Saturday, June 27, 2020

Jay Scott’s Vietnam

Re-reading Jay Scott nearly 30 years after his death in 1993, it is striking to see how forcefully he grappled with the Vietnam experience he saw depicted in the movies. It was, he acknowledged, invariably the American experience in Vietnam — and he sounded the alarm, again and again, on this reflexive solipsism, even as he recognized and applauded the necessity of its expression.

From my 2020 vantage point — as a man whose life now exceeds my role model’s by 11 years and counting — the intensity of Scott’s focus on these movies reads as the painstaking formation of a moral core, one which will not absolve Scott or his readers of guilt, but which nevertheless insists on an informed sense of mercy as well.

I currently do not see any of the remaining big critics writing at this level of ambition, with this degree of acknowledged shared humanity — though I am happy to be directed and corrected in this proclamation.

The text from the above photo:
To judge The Deer Hunter solely as a movie is to judge it an honourable failure with redemptive sequences of great power.

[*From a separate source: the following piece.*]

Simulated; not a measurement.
{"formula": "VCoAs", "space_group": "Pnma", "property": "relaxed structure and formation energy", "method": {"name": "r²SCAN", "program": "dft", "known_error": "On compounds other than oxides and halides in our tests, it missed measured formation enthalpies by 0.06 eV per atom and volumes by 1.6% on average. Its competing phases and elements may have used one too. Put on one zero, their energies agreed within 0.13 meV per atom in nine of ten, but about one magnetic run in fifty ended in another state."}, "notes": ["A learned potential took the relaxation's first steps, and DFT finished it. No distortion of lower symmetry was looked for, except any that an order of spins or orbitals brings, so the crystal may be unstable against one.", "The hull is built from a list of measured and predicted phases of these elements, in the same method. Most of those were relaxed by a learned potential and then loosely by DFT, which in a few left the potential's cell as it was.", "In our tests the cohesive energies of 22 transition metals missed by 0.4 eV per atom on average, and a compound carries its elements' errors in proportion.", "The formation energy is relative to bcc V, ferromagnetic fcc Co (lower in r²SCAN than its usual form) and black As (not its usual form).", "The relaxed crystal is itself among the listed phases, one from the Materials Project.", "r²SCAN puts the magnetic metals Cr, Fe and Co too low in energy beside many of their compounds, so one that has been made can seem unstable, most of all where that element is among its competing phases. In our tests, the formation energies of CoSb, Co₂P, Zr₂Co, HfCo₂, FeGe, FeSi and Cr₃Si lay about 0.1 to 0.2 eV per atom above measured ones, but those of Pt's alloys with Cr or Fe (CrPt₃, FePt, FePt₃ and Fe₃Pt) lay about as far below.", "r²SCAN can choose the wrong magnetic order, or give one to a crystal that really has none."], "caution": "Some of these results are doubtful; see the notes after them.", "structure": {"cell": {"a": 6.032, "b": 3.73, "c": 6.866}, "sites": [["V", "4c", 0.0241, 0.25, 0.1793], ["Co", "4c", 0.1406, 0.25, 0.5601], ["As", "4c", 0.2629, 0.25, 0.8767]], "relaxed_in": "r²SCAN", "before_relaxation": {"source": "a calculated one from the Materials Project", "space_group": "Pnma", "cell": {"a": 5.997, "b": 3.729, "c": 6.881}, "sites": [["V", "4c", 0.0263, 0.25, 0.1778], ["Co", "4c", 0.1417, 0.25, 0.5576], ["As", "4c", 0.2592, 0.25, 0.8756]]}}, "values": {"formation_energy_eV_per_atom": -0.444, "energy_above_hull_meV_per_atom": 0, "cohesive_energy_eV_per_atom": 4.53, "band_gap_eV": 0.23, "gap_is_direct": false, "least_direct_gap_eV": 0.37, "density_g_per_cm3": 7.95, "volume_Å3_per_atom": 12.87, "magnetic_order": "antiferromagnetic", "kind_of_order_is_decided_in_this_method": true, "net_moment_μB_per_formula_unit": 0.0, "dimensions_of_bonding": 3, "is_polar": false, "nearest_neighbours_Å": {"Co–As": 2.3, "V–As": 2.53}, "neighbours": {"V": "5 As (1 at 2.53, 2 at 2.57 and 2 at 2.64 Å), 6 Co at 2.71 to 2.87 Å and 4 V (2 at 3.10 and 2 at 3.17 Å) [1 more As at 3.43 Å]", "Co": "4 As (1 at 2.30 and 3 at 2.32 Å), 2 Co at 2.65 Å and 6 V at 2.71 to 2.87 Å [CoAs₄ tetrahedron, angles 98 to 116°]", "As": "4 Co (1 at 2.30 and 3 at 2.32 Å) and 5 V (1 at 2.53, 2 at 2.57 and 2 at 2.64 Å)"}, "lowest_mixture_of_other_formulas": [{"formula": "V4Co5As5", "space_group": "I-4", "share_of_atoms": 0.583, "formation_energy_eV_per_atom": -0.444, "structure_is_from": "OQMD"}, {"formula": "V4As3", "space_group": "C2/m", "share_of_atoms": 0.292, "formation_energy_eV_per_atom": -0.629, "structure_is_from": "the Materials Project"}, {"formula": "Co", "share_of_atoms": 0.125}], "energy_above_that_mixture_meV_per_atom": -1}, "notes_on_the_results": {"notes": ["Through its 5 As, V shares edges with 6 V and 6 Co, and corners with 8 V (V–As–V 134 to 140°) and 8 Co. Through its 4 As, Co shares edges with 6 V and 2 Co, and corners with 8 V and 8 Co (Co–As–Co 107 to 126°).", "Learned potentials relaxed some other structures of this formula and put them higher, and DFT didn't calculate them, so one may still be lower. The nearest are in space groups P-62m and F-43m, and are estimated to lie about 35 and 50 meV per atom higher.", "The band gap is indirect, from a point near k = (0, 0.15, 0) to a point near k = (0.44, 0.29, 0). The least direct gap lies at a point near k = (0, 0.12, 0). Here k is in the reciprocal axes of the conventional cell.", "Calculated moments can open a gap as narrow as this crystal's in one that is really a metal, as r²SCAN's do in TaSe₂, though a real gap may also be wider."]}, "run_times": {"relaxation_and_ground_state": ["The learned potential PET-OMat, first guess at the structure, which DFT may not use (12 atoms): 11 s on 4 vCPUs (Intel Xeon).", "r²SCAN single point (12 atoms, 60 k-points, spin-polarised): 60 s on 4 vCPUs (AMD EPYC).", "r²SCAN single point, 21 runs (spin-polarised, light settings): from 56 s (24 atoms, 160 k-points) to 5.4 min (12 atoms, 320 k-points) on 16 vCPUs (AMD EPYC), summing to 39 min.", "r²SCAN relaxation, 3 runs (spin-polarised): from 20 s (12 atoms, 240 k-points, 6 steps) to 53 s (24 atoms, 120 k-points, 8 steps) on 16 vCPUs (AMD EPYC), summing to 95 s.", "r²SCAN single point, 2 runs (12 atoms): 40 s (320 k-points, light settings) and 2.0 min (240 k-points, spin-polarised) on 4 vCPUs (AMD EPYC).", "r²SCAN single point, 32 runs (spin-polarised): from 12 s (12 atoms, 320 k-points, light settings) to 35 s (24 atoms, 160 k-points, light settings) on 16 vCPUs (AMD EPYC), summing to 14 min.", "r²SCAN single point with band energies, 2 runs (12 atoms, 240 k-points, spin-polarised): 23 s (bands at 30 k-points) and 38 s (bands at 162 k-points) on 16 vCPUs (AMD EPYC).", "Together these used 15 vCPU-hours."]}}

But to judge it as part of a cultural process is quite another matter. 
As I watched the “God Bless America” conclusion, feeling slightly sickened by Cimino’s avoidance of a moral statement, I remembered a high school friend who left home the same time I did. I went to college. He went to Vietnam. We were friends, but we had argued — I enthusiastically, he reluctantly — about the war. I came home at Christmas in a jet. He came home in a shoe box. Hank was serious in his support of what we called the U.S. involvement. He has been dead for ten years. Now, a movie is weeping for him and for the thousands like him. It weeps in a way he, and they, would understand. One does not have to agree with The Deer Hunter to sympathize. One does not have to like it to recognize its value.  
February 17, 1979 

Friday, June 26, 2020

“When they said ‘repent’/I wonder what they meant?”

“I’ve seen the future, brother/It is murder.”
Paul gives consideration to a change of concerns, as he has experienced it, and casually flips-off the Gray Lady by conclusion.

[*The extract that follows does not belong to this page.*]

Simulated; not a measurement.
{"formula": "K2H2Po", "space_group": "C2/c", "property": "orbital make-up of the electronic states", "method": {"name": "r²SCAN+rVV10, with Löwdin's projections of the states", "program": "our DFT code", "known_error": "In our tests on 61 crystals, our DFT code and VASP agreed within 0.05 eV on a centre and 1 point on a share nine times in ten, but another choice of orbitals often changes a share by 10 to 60% of itself, and typically moves a centre by 0.1 eV, or by 0.3 for an early metal's d and 0.7 for a metal's p."}, "notes": ["Our DFT code projects the states on free atoms' orbitals, made orthogonal by Löwdin's method, and our own script averages over energy, so counts and shares are approximate.", "A shell's centre is the mean energy of the middle 80% of its filled states, over all its element's atoms, and its marks are the means around their 10% and 90% points. Its count includes its share of the bonds, so a formally empty shell has one too.", "Energies are from the valence-band top, and states are counted down to −12 eV, or −17 for K 3p and Po 6p. A shell may have gaps between its marks, so its centre is a mean and needn't be a level. Weight in a distant band can pull a mark far out, and the centre too.", "The shares of the highest filled and the lowest empty state are means over any states that are degenerate with them. Those within 0.3 eV can differ, since a flatter band nearby can outweigh that state.", "These states are calculated without spin–orbit coupling, which would split Po 6p.", "The remaining notes are on the crystal's structure and ground state.", "Nearly all the compounds of Po from which the hull is built are copies of like elements' compounds, so a missing competing phase is likelier than usual.", "Without spin–orbit coupling, the gap in r²SCAN+rVV10 of a compound of Pb, Bi or Po can be far wider than the real one, as it is in PbTe and Bi₂Te₃.", "With spin–orbit coupling a gap in r²SCAN+rVV10 is usually too narrow, so it needn't be nearer the real one than the gap without."], "caution": "Some of these results are doubtful; see the notes after them.", "structure": {"cell": {"a": 10.311, "b": 5.829, "c": 10.137, "beta": 110.58}, "sites": [["K", "8f", 0.1273, 0.2341, 0.1272], ["H", "8f", 0.223, 0.2942, 0.4822], ["Po", "4e", 0, 0.7302, 0.25]], "relaxed_in": "r²SCAN+rVV10", "starting_structure": "a guess, made by putting other elements into another crystal's structure, with its cell estimated from like compounds, by learned potentials and a fit to DFT's volumes"}, "values": {"filled_shells": {"K 3p": {"electrons_per_atom": 6.0, "centre_eV": -13.66, "lower_mark_eV": -13.7, "upper_mark_eV": -13.6}, "H 1s": {"electrons_per_atom": 1.0, "centre_eV": -6.82, "lower_mark_eV": -6.8, "upper_mark_eV": -6.8}, "Po 6p": {"electrons_per_atom": 5.3, "centre_eV": -0.23, "lower_mark_eV": -0.6, "upper_mark_eV": 0.0}}, "shares_within_0.3_eV_of_the_valence_band_top_percent": {"Po 6p": 94, "H 1s": 1, "the rest": 5}, "shares_within_0.3_eV_of_the_conduction_band_bottom_percent": {"H 1s": 14, "Po 6p": 3, "the rest": 82}, "shares_of_the_highest_filled_state_percent": {"Po 6p": 97, "the rest": 3}, "shares_of_the_lowest_empty_state_percent": {"H 1s": 13, "the rest": 87}}, "ground_state": {"method": "r²SCAN+rVV10", "program": "our DFT code", "energy_above_hull_meV_per_atom": 0, "magnetic_order": "none"}, "notes_on_the_results": {"notes": ["The highest energy at which K 3p holds most of the states is −13.55 eV, and the next band begins 2.75 eV above that.", "The rest of the states lies in shells that aren't named, such as most elements' outer s, or in no orbital, as between the atoms. At the conduction-band bottom it is so large that the named shells are a poor description. Most metals' empty p shells aren't projected on, so their neighbours' counts and shares take in part of that weight."]}, "run_times": {"this_property": ["Our DFT code, r²SCAN+rVV10 single point with density of states (10 atoms, 6×6×6 k-mesh, 12×12×12 k-mesh for the density of states): 64 s on 16 vCPUs (Intel Xeon)."]}}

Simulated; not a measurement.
{"formula": "MgSe", "space_group": "F-43m", "property": "point defect", "of": {"defect": "Al on Mg's site"}, "method": {"name": "HSE06 supercell at one k-point, with the atoms held where r²SCAN+rVV10 left them after a search in PBEsol, and corrected for its size", "program": "VASP 6.6.1, with our DFT code for the band gap and the permittivities, and pydefect 0.10.1 for the correction"}, "notes": ["Charges from +1 to −1 were calculated, in a supercell of 54 atoms whose images lie 12.6 Å apart. There, at one mean-value k-point, away from Γ, VASP relaxed eleven defect structures with PBEsol, and then, with r²SCAN+rVV10, the best at each charge that the defect held. A relaxation stops, often at its first step in the second functional, once it is predicted to gain under 4 meV more in the first or 8 meV in the second, and that gain is counted. One that runs out of steps may have up to 50 meV left. The size correction (after Kumagai and Oba) uses a static permittivity of 6.6.", "Only the nearest neighbours are listed, so longer bonds may be left out.", "The remaining notes are on the crystal's structure and ground state.", "The gap in r²SCAN+rVV10 is typically 20 to 30% too narrow, by our tests."], "caution": "Some of these results are doubtful; see the notes after them.", "structure": {"cell": {"a": 5.928}, "sites": [["Mg", "4a", 0, 0, 0], ["Se", "4c", 0.25, 0.25, 0.25]], "relaxed_in": "r²SCAN+rVV10", "starting_structure": "a calculated one from the Open Quantum Materials Database"}, "values": {"host_band_gap_eV": 3.67, "stable_charges": null, "transition_levels": [{"charges": "+1/0", "above_valence_band_eV": null, "below_conduction_band_eV": null}, {"charges": "0/-1", "above_valence_band_eV": null, "below_conduction_band_eV": null}]}, "ground_state": {"method": "r²SCAN+rVV10", "program": "our DFT code", "energy_above_hull_meV_per_atom": 24, "magnetic_order": "none"}, "notes_on_the_results": {"notes": ["VASP then ran HSE06 on four of the defect's structures and on the perfect cell, with the atoms held. Those are the states that were stable in r²SCAN or might become so, and the hybrid hasn't tested any other charge. The valence-band top is the perfect cell's highest level, moved by r²SCAN's step from its k-point to the true top, and the gap of 3.7 eV is HSE06's by our DFT code.", "As the Fermi level rises through the gap, the defect's charge seems to go from +1 to 0, then −1. (+1/0) isn't settled: at a charge of 0, the study in r²SCAN, with self-interaction taken out, traps its electron, and the hybrid binds it less than that study does, and by under 0.6 eV if at all, on a structure from that study. Whatever that state's energy, the charges +1 and −1 cross 3.62 eV above the valence-band top and 0.04 eV below the conduction-band bottom, so the donor level is at least that deep. (0/−1) isn't settled: at a charge of 0, the study in r²SCAN, with self-interaction taken out, traps its electron, and the hybrid binds it less than that study does, and by under 0.6 eV if at all, on a structure from that study. The charge of −1 may not be stable at all, since the state at a charge of 0 may lie lower.", "Counting from the valence-band top, the study from r²SCAN+rVV10's energies, in the same gap, has (+1/0) at 3.33 eV. That study's energy at a charge of 0 isn't plain r²SCAN's, whose self-interaction tends to spread a carrier. The trapped electron's energy is taken from its orbital, as calculated in the same structure without that carrier. Not all of that study's levels are settled.", "At a charge of +1, it has 4 Se at 2.43 Å, where Mg had 4 Se at 2.57 Å. At a charge of −1, it has 3 Se at 2.52 Å and 3 Mg at 2.95 to 2.98 Å, where Mg had 4 Se at 2.57 Å (of which 1 Se is now 4.01 Å away), and lies 1.5 Å off the site.", "With self-interaction taken out, the study in r²SCAN traps an electron 0.34 eV from the conduction-band bottom, at a charge of 0. Methods can differ by half an eV or more on such a carrier, even on one structure.", "These further numbers aren't settled. A state at a charge of 0 isn't counted, since a carrier is bound less than in r²SCAN with its self-interaction taken out. If it is counted, then by HSE06's own states, at +1, 0 and −1, (+1/0) lies 0.14 eV inside the conduction band.", "No starting structure put a second electron into the first one's distortion, so a state with two may lie lower than any here, which would deepen its level or add one.", "HSE06 often makes so wide a gap too narrow, by a few tenths of an eV or, in the widest, by over 2 eV, so levels may lie further from one edge or both than is given, and one just inside the true gap may be missed.", "The remaining notes are on the crystal's structure and ground state.", "The crystal lies 24 meV per atom above another structure of this formula, a measured one (COD 9008673) in space group Fm-3m."], "on_the_method": {"known_error": "Twenty donors' levels were 0.13 eV from measured ones on average, but the eight deeper than 0.1 eV were 0.3 off and the worst 1.2."}}, "run_times": {"this_property": ["Our DFT code, r²SCAN single point, 2 runs (2 atoms): 3 s (9×9×9 k-mesh) and 4 s (6×6×6 k-mesh) on 4 vCPUs (AMD EPYC).", "Our DFT code, r²SCAN single point with band energies, 2 runs (2 atoms, 6×6×6 k-mesh): 3 s (bands at 45 k-points) and 5 s (bands at 2 k-points) on 4 vCPUs (AMD EPYC).", "Our DFT code, HSE06 single point with band energies (2 atoms, 5×5×5 k-mesh, bands at 2 k-points): 7 s on 16 vCPUs (AMD EPYC).", "Our DFT code, r²SCAN single point with band energies (2 atoms, 7×7×7 k-mesh, bands at 4 k-points): 3 s on 4 vCPUs (Intel Xeon 6975P-C).", "Our DFT code, r²SCAN DFPT Γ-point phonons, permittivity and Born charges with their ground state (2 atoms, 6×6×6 k-mesh, further k-points of its own for the field's response): 8 s on 4 vCPUs (Intel Xeon Platinum 8488C).", "pydefect, finite-size charge corrections, 17 runs: 2 to 3 s each on 4 vCPUs (AMD EPYC), summing to 39 s.", "Its runs, timed or not, include those on the perfect crystal, and the semilocal search for the defect's structures."]}}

I read it several times. Before I went to bed, I wrote down, “Jay Scott was the first celebrity death to hit me hard.”
What can I say? I'm a sucker for smoking jackets and turquoise jewelry.
When I got up this morning I expanded on that for a few pages. By the time I turned on the computer I realized one reason why Paul and I seem to be talking at cross-purposes is I am more reflexively prone to sentimentality, which might not be very helpful.

But let’s get it out and see what happens.

Thirty years ago Jay Scott was the chief reason I bought The Globe & Mail on Fridays and Saturdays. The chief reason, but hardly the sole reason. The Arts & Books section also ran weekly columns by Stan Persky, Rick SalutinRobert Fulford, John Bentley Mays. Those are just the names I immediately recall. It frequently ran pieces by Margaret Atwood, Carol Shields, John Irving, Timothy Findley — etc. The kids in short pants included Russell Smith, Lynn Crosbie, Mark Kingwell, Leah McLaren.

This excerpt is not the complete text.